The system is ready.

Console Login:

Back in the 1980’s AT&T shifted UNIX from being an internal research project that got somewhat popular in college spaces (and larger companies, General Motors was an early UNIX adapter, along with companies like Industrial Light and Magic).  Quickly after the divestiture of 1984, AT&T entered the commercial space with it’s own custom machines & their home made UNIX operating system.  Below is one of the ads they ran in 1984, touting their so called ‘super microcomputers’, featuring the 3B2, the 3B5, and the AT&T Personal Computer.

Thew new computers from AT&T

And indeed for many a government institute bewildered by the dozens of UNIX vendors, standards, and chaos of different platforms and processors many were all to happy to buy AT&T UNIX on AT&T machines.

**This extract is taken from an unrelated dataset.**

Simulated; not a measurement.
{"formula": "Cd2CoO4", "space_group": "P2_1/c", "property": "refractive index and optical absorption", "method": {"name": "r²SCAN+U by independent particles, moved to HSE06's gap, without excitons, local fields, phonons or spin–orbit coupling", "program": "dft", "known_error": "We have no test on magnets, and in our tests on 54 other crystals with direct gaps over 1.2 eV, it missed the refractive index measured below the gap by 3% on average."}, "notes": ["The onsets share the error of HSE06's gap. In our tests on 44 magnetic insulators of 3d metals, HSE06 missed the measured gap, mostly an edge of absorption, by 0.7 eV on average, and was usually too wide.", "The remaining notes are on the crystal's structure and ground state.", "In our tests on oxides, the gap in r²SCAN with a U missed measured ones by 0.5 eV on average, and was about as often too wide as too narrow.", "r²SCAN+U can choose the wrong magnetic order, or give one to a crystal that really has none.", "With a U, an order of the d orbitals can distort a crystal far more than it really does."], "caution": "Some of these results are doubtful; see the notes after them.", "structure": {"cell": {"a": 3.008, "b": 9.564, "c": 5.466, "beta": 90.28}, "sites": [["Cd", "4e", 0.4978, 0.174, 0.5608], ["Co", "2a", 0, 0, 0], ["O", "4e", 0.0034, 0.6808, 0.6248], ["O", "4e", 0.4881, 0.5414, 0.2876]], "relaxed_in": "r²SCAN+U (U = 2.3 eV on Co)", "starting_structure": "a calculated one from the Open Quantum Materials Database"}, "values": {"refractive_index_at_long_wavelengths": 2.62, "electronic_permittivity": 6.87, "refractive_index_at_589_nm": 3.03, "refractive_index_at_589_nm_by_polarisation": {"along b": 2.97, "at 42° from c": 2.98, "at 42° from a": 3.12}, "birefringence_at_long_wavelengths": 0.107, "birefringence_at_589_nm": 0.15, "abbe_number": null, "onset_of_direct_absorption_at_1_per_μm_eV": 2.28, "onset_above_band_gap_eV": 0.34, "onset_of_direct_absorption_at_10_per_μm_eV": 2.49, "direct_absorption_at_589_nm_per_μm": 0.2, "efficiency_of_an_ideal_solar_cell_0.5_μm_thick_by_direct_absorption_percent": 15.6}, "ground_state": {"method": "r²SCAN+U", "program": "dft", "energy_above_hull_meV_per_atom": 71, "magnetic_order": "antiferromagnetic"}, "notes_on_the_results": {"notes": ["Every transition is moved up by 0.99 eV, which makes the least direct gap 1.94 eV, as in HSE06. That is also its band gap.", "The transition across r²SCAN+U's least direct gap is forbidden or nearly so: its Kane energy 2|p|²/m is under 0.01 eV. The first transition at that point whose mean Kane energy is 1 eV or more lies 1.97 eV higher.", "Direct absorption that is under 1 per μm, but can still matter in a thick piece, begins at the least direct gap of 1.94 eV.", "Some polarisation reaches 1 per μm at 2.22 eV, and at 2.33 eV all of them do, a spread of 0.11 eV. The first polarisation lies at 31° from c and the last along b, 90° apart.", "Up to 9 eV, the mean ε₂, smoothed by 0.1 eV, has a peak of 8.7 at 3.6 eV.", "Light of 589 nm lies above the direct gap, so the index there is the real part of a complex one, which we haven't tested and which can change fast with the wavelength. The mean index rises by 0.3717 from 656 to 486 nm, for an Abbe number of 5.5, which doesn't count, since the crystal absorbs at or near those wavelengths.", "Sunlight (AM1.5G) offers 16.1 mA/cm² above the band gap of 1.94 eV, of which a film 500 nm thick on a mirror, with no reflection at its front, absorbs 10.4. With only the radiative loss of a perfect absorber with that gap, a film's efficiency would be 15.6%. That is as uncertain as the absorption near the edge.", "The shift exceeds the gap that it corrects, so the strength of the absorption near the edge is uncertain. Where that absorption is strong, the index is uncertain too, even at long wavelengths. In a magnet one shift for all transitions is crude, and those within an ion's own shell, which colour many such crystals, are missing.", "The remaining notes are on the crystal's structure and ground state.", "The crystal's structure is within 0.1 Å of space group Pbam.", "The crystal's relaxation began in space group Pbam with 14 atoms in the primitive cell, and didn't keep that symmetry."]}, "run_times": {"this_property": ["HSE06 single point with band energies (56 atoms, 8 k-points, bands at 5 k-points, spin-polarised): 2.4 min on 32 vCPUs (Intel Xeon).", "r²SCAN+U single point with independent-particle optics (56 atoms, 64 k-points, 509 bands, k·p interpolation between the k-points, spin-polarised): 7.5 min on 16 vCPUs (Intel Xeon).", "r²SCAN+U single point with independent-particle optics (56 atoms, 64 k-points, 1 k-point for the optics, 109 empty bands, spin-polarised): 5.2 min on 16 vCPUs (Intel Xeon).", "Together these used 4.6 vCPU-hours."]}}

And indeed this was my first experience with genuine SYSV Unix.

And I hated it.

Initially I had been thrown at an English computer lab because I knew how logon and do my work in style & diction, they decided I could help.  The system was aging and had major problems, as some prior students had figured out enough of the link kit that they would put their own attempts at re-writing portions of the kernel into the system, and it’d break.  Naturally the original installation diskettes were lost, and the best that could be done was basically shut it down throughout the day and run the disk repair utilities.  It was not a fun job.

Later on the 3B2’s were thrown into the ‘common garbage’ aka free kit for other departments, and the 3B2’s re-appeared at the next place I was volunteering at on campus.  However in addition to the two machines, there was a few other boxes of manuals, and oddly enough the installation diskettes.  And also about a dozen of these AT&T ISA Starlan adapters.  These weren’t the ones that were basically Ethernet (Starlan10) but rather the original ones.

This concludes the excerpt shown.